Source Characterization for Two Small Earthquakes in Dartmouth, Nova Scotia, Canada: Pushing the Limit of Single Station

Abstract

Abstract A pair of small earthquakes (MN 2.4 and 2.6, Earthquakes Canada) hit the city of Dartmouth, Nova Scotia, Canada, in early March 2020. The events were recorded by three seismic stations within 200 km, but only one station (HAL, <10  km) is close enough to offer high-quality broadband signals. In this study, we explore their source parameters using the nearest station through waveform modeling. A nearby quarry blast (MN 2.0) with known Global Positioning System coordinates is adopted as a reference for regional velocity model building and location calibration. We first build a half-space velocity model by estimating the P-S travel-time difference of the blast and determine the near-surface velocity through full-waveform modeling (i.e., comparing a set of synthetic waveforms with the observed blast). The velocity model is then used to evaluate the pair of earthquakes, in which waveform fitting and Rg/S amplitude ratios suggest source depths of ∼0.7  km.
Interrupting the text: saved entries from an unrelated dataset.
* monoclinic Zn2GaMg (space group C2/m, #12): DFT (PBEsol) aggregate shear-wave velocity V_S 1.680 km s⁻¹, θ_D from elastic constants 222.2 K
* orthorhombic TaMoCoRh (space group Pmmm, #47): DFT (PBEsol) aggregate shear-wave velocity V_S 2.801 km s⁻¹, θ_D from elastic constants 388.3 K
* SrCaMgH6 (space group P3m1), 1 + 1 superlattice: DFT (PBEsol) aggregate shear-wave velocity V_S 3.929 km s⁻¹, θ_D from elastic constants 580.9 K
* NbMoAs2 (space group Imm2), 1 + 1 superlattice: hybrid DFT (HSE06) aggregate shear-wave velocity V_S 3.649 km s⁻¹, θ_D from elastic constants 474.4 K
* Zr2PdAuGa2 (space group P-6m2), 1 + 1 superlattice: hybrid DFT (HSE06) aggregate shear-wave velocity V_S 2.454 km s⁻¹, θ_D from elastic constants 313.9 K
* trigonal HfZrCu2Ga2 (space group P-3m1, #164), periodic 1/1 multilayer: DFT (PBEsol) aggregate shear-wave velocity V_S 2.893 km s⁻¹, θ_D from elastic constants 380.6 K
* trigonal YBiO3 (space group P3m1, #156), periodic 1/1 multilayer: BLYP aggregate shear-wave velocity V_S 2.148 km s⁻¹, θ_D from elastic constants 288.7 K
* tetragonal La2FeRuGe2 (space group P-4m2, #115), periodic 1/1 multilayer: hybrid DFT (HSE06) aggregate shear-wave velocity V_S 2.250 km s⁻¹, θ_D from elastic constants 268.0 K
* orthorhombic MoWSiGe3 (space group Amm2, #38), periodic 1/1 multilayer: DFT (PBEsol) aggregate shear-wave velocity V_S 3.984 km s⁻¹, θ_D from elastic constants 536.1 K
* MgAsP (space group I212121), 1 + 1 superlattice: DFT (PBEsol) aggregate shear-wave velocity V_S 2.392 km s⁻¹, θ_D from elastic constants 282.9 K
* Ti4Fe3Ir (space group P4/mmm): DFT (LDA) aggregate shear-wave velocity V_S 2.972 km s⁻¹, θ_D from elastic constants 427.3 K
* trigonal MoWAl10 (space group P312, #149), periodic 1/1 multilayer: DFT (PBEsol) aggregate shear-wave velocity V_S 4.505 km s⁻¹, θ_D from elastic constants 597.8 K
Q: What does PBE give for sodium silicide (NaSi) (No. 221)?
A: The E_f is 0.5 eV per atom.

The epicenters of these two earthquakes are situated in a recently constructed commercial development. Lastly, single-station template matching finds no similar earthquakes near the hypocenters of the two events in the past decade and only three aftershocks in the following four months. Taking advantage of a ground-truth blast and waveform modeling, our study demonstrates the potential to construct a detailed regional velocity model and determine accurate earthquake source parameters in regions where only a single station is available.